Hi all,
NC for reasons that should become obvious.
I want some advice as to whether or not you guys think the following could be classed as financial abuse. I can't make my mind up and it's not as obvious as the cases I've read online. I might be totally unreasonable.
Before DC hubby and I both worked full time. Started out on the same salary and split bills equally but DH got better jobs (he's a graduate and I am not) and before DC was to a salary that was twice my own. We still split bills equally but it never occurred to me to be bothered by this because I always had enough (never been a big spender).
The arrangement has always been that he pays a set amount in to my account monthly. I had asked for a joint account, and although one was set up he never used it as a proper joint account- we kept the same arrangements.
Anyway, DC comes along and after maternity leave I drop my hours down to part time.
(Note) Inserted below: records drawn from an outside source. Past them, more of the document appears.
Calculated properties

PET-OMat-S (machine-learned potential) predicts that SrLa2Ag (P4mm) has a shear modulus (Hill average) of 13.27 GPa, a Young's modulus (Hill average) of 33.12 GPa, an elastic constant C11 of 41.69 GPa, an elastic constant C12 of 9.82 GPa, an elastic constant C13 of 15.98 GPa and an elastic constant C33 of 30.77 GPa.
r²SCAN gives Al4V3 (Immm, orthorhombic) (remark: without LO-TO splitting) a top optical phonon of 430 cm⁻¹.
r2SCAN-L predicts that Cu3Ti (Fm-3m, cubic) has a calculated band gap of 0.00 eV.
r²SCAN gives SSn4Sr2Te5 (C2/m, monoclinic) a mean distance from Te to its 6 nearest neighbours of 3.239 Å and a mean distance from S to its 6 nearest neighbours of 3.056 Å.
HSE06 predicts that AgBaSn (P4/nmm, tetragonal) has a bulk modulus of 34 GPa.
HSE06+D3(BJ) gives Hf2PtSSe3Te2 (Cm, monoclinic) a calculated smallest direct gap of 0.940 eV.
PBEsol predicts that PrFe2SiGe (Cmcm) has a net moment of 0.32 μB per atom.
PBEsol predicts that YTeH (P-6m2) (remark: without LO-TO splitting) has a top optical phonon of 908 cm⁻¹.
r²SCAN gives CoTi3 (Immm, orthorhombic) (remark: without LO-TO splitting) a top optical phonon of 310 cm⁻¹.
PET-OMat-S+D3(BJ) (machine-learned potential) predicts that CsPZn (P63/mmc, hexagonal) has an energy of formation of -0.39 eV per atom.
HSE06+D3 predicts that ε-indium monoselenide (P-6m2, hexagonal) (-3% uniaxial strain along [0001], other dimensions held) has a calculated smallest direct gap of 1.026 eV. Experiment gives unstrained InSe (P-6m2) a band gap of 1.31 eV (4 K, near-band-edge photoluminescence peak).
PBEsol gives Na2O2Zn (Ibam, orthorhombic) (remark: doubtful) a hole mass (harmonic mean over directions) of 1.341 m_e.
vdW-DF gives IrLa4Ru (Cmmm, orthorhombic) a density of states within about 0.2 eV of the Fermi level of 0.680 states/eV per atom.
r2SCAN+D3(BJ) gives BiIn3S2Te4 (R3m, rhombohedral) a density of states within about 0.2 eV of the Fermi level of 0.136 states/eV per atom.
PBEsol predicts that GaHf3Ni2 (P4/mmm, tetragonal) has an energy of formation of -0.42 eV per atom.
r²SCAN predicts that Al3InP4 (P3m1, trigonal) (+4.5% shear strain between [0001] and [1-100]) has an energy relative to the unstrained cell of 5.033 meV/atom and a shear stress of 1.644 GPa.
PET-MAD-S 1.6 (machine-learned potential) predicts that C3N6Y2 (C2/m, monoclinic) has an energy of formation of -1.00 eV per atom.
EAM (force field) predicts that TiPdNiAu (I-4m2) has a shear modulus (Hill average) of 34.56 GPa, a Young's modulus (Hill average) of 95.62 GPa, an elastic constant C11 of 159.8 GPa, an elastic constant C12 of 126.5 GPa, an elastic constant C13 of 126.0 GPa and an elastic constant C33 of 154.2 GPa.
r²SCAN predicts that CuSSb (Pnma, orthorhombic) has a density of 5.351 g/cm³, a mean distance to the nearest neighbour of 2.349 Å, a lattice constant a of 11.96 Å, a lattice constant b of 4.003 Å, a lattice constant c of 5.635 Å and a mean distance from the S site to its 4 nearest neighbours of 2.351 Å.
HSE06 gives Ga2Hf (P6/mmm, hexagonal) a calculated band gap of 0.00 eV.
r²SCAN gives zinc indium selenide (Fd-3m, cubic) a volume of 24.9 Å³ per atom. As measured, ZnIn2Se4 (I-4) has a volume of 26.60 Å³/atom (diffraction).
PBEsol+SOC gives Cu3ZnO4 (P-43m) a density of states within about 0.4 eV of the Fermi level of 0.936 states/eV per atom.
HSE06 gives NbV4Zr (F-43m, cubic) (+0.5% uniaxial strain along [111]) a density of states within about 0.2 eV of the Fermi level of 1.434 states/eV per atom, an energy relative to the unstrained cell of -0.168 meV/atom and a uniaxial stress, positive in tension of -0.579 GPa.
LDA gives Mg3O4Zn (P-43m, cubic) a calculated band gap of 2.84 eV.
r²SCAN gives CGaTaTi (P-3m1, trigonal) (+3% biaxial strain in the (0001) plane, other dimensions held) a density of states within about 0.2 eV of the Fermi level of 0.320 states/eV per atom, an energy relative to the unstrained cell of 31.74 meV/atom and a mean in-plane stress, positive in tension of 11.39 GPa.
SevenNet-l3i5 (machine-learned potential) predicts that CuAl2-type NiTa2 (+2% biaxial strain in the (100) plane) has a lowest optical phonon at the zone centre (negative if imaginary) of 79.76 cm⁻¹.
MACE-MPA-0 (machine-learned potential) predicts that Co4Cu4MnNiPt2 (I4/mmm, tetragonal) has a shear modulus (Hill average) of 80.82 GPa, a Young's modulus (Hill average) of 208.5 GPa, a highest zone-centre vibration of the computed cell of 241.4 cm⁻¹, an energy of mixing from Cu2Co2PtNi and Cu2Co2PtMn in the P4/mmm structure of -39.71 meV/atom, a Poisson's ratio (Hill average) of 0.290 and a longitudinal speed of sound in a polycrystal of 5.000 km/s.
HSE06 gives AgPtY2 (Amm2, orthorhombic) an energy of formation of -0.86 eV per atom.
HSE06 predicts that B3 beryllium telluride (-2.25% uniaxial strain along [110]) (remark: without LO-TO splitting) has a top optical phonon of 490 cm⁻¹. Experiment gives BeTe (F-43m) a highest zone-centre phonon of 461 cm⁻¹ (film, Raman scattering).
optPBE-vdW gives CaCdGe (P4/nmm, tetragonal) a volume of 24.4 Å³ per atom.
PBEsol predicts that GeSnSSe (R-3m) has an elastic constant C44 of 60.56 GPa, a Poisson's ratio (Hill average) of 0.242, a longitudinal speed of sound in a polycrystal of 4.556 km/s, a transverse speed of sound in a polycrystal of 2.658 km/s and an elastic Debye temperature of 310.8 K.
rSCAN predicts that GeIrTa (P-6m2, hexagonal) (remark: doubtful) has a mean Fermi velocity of 4.962 10⁵ m/s.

He asked me how much money I needed and I said X amount should be good. It wasn't (let it be known now that I am awful at budgeting). I had to go back to him a few months later and ask if he could give me more. He did but complained bitterly about it to the point it caused arguements.
Currently about 45% of his salary goes towards our bills and almost 100% of mine does. I am well and truely struggling. I can manage to put some money away a month to go towards Birthday and Christmas presents but that's about it. I am constantly in my overdraft and because I am constantly trying to get out of it I am unable to spend anything on myself or my DC.
He's given me money in the past to go out but then next time an argument arises or we are talking about finances it gets thrown back in my face so I've stopped asking and refuse any offers.
I've asked for a proper joint account but he refuses and says that I'd run us both in to the ground. I've asked for help to sit down and budget properly but he tells me I am an adult and he shouldn't have to sit down and do that with me (fair point possibly). He harps on about my need to budget but then pokes fun at me when I stick to a budget while food shopping or say I can't do something or go out.
He's always making remarks about me being frivolous and buying coffees all the time but I can't remember the last time I bought a coffee and I'm not frivolous. I don't even get my hair cut anymore because I can't afford it.
Basically it feel wrong but I don't know if iabu or if it is wrong.
Tl;dr: I'm broke, hubby isn't. Feel like I'm going to stern parents when I need money.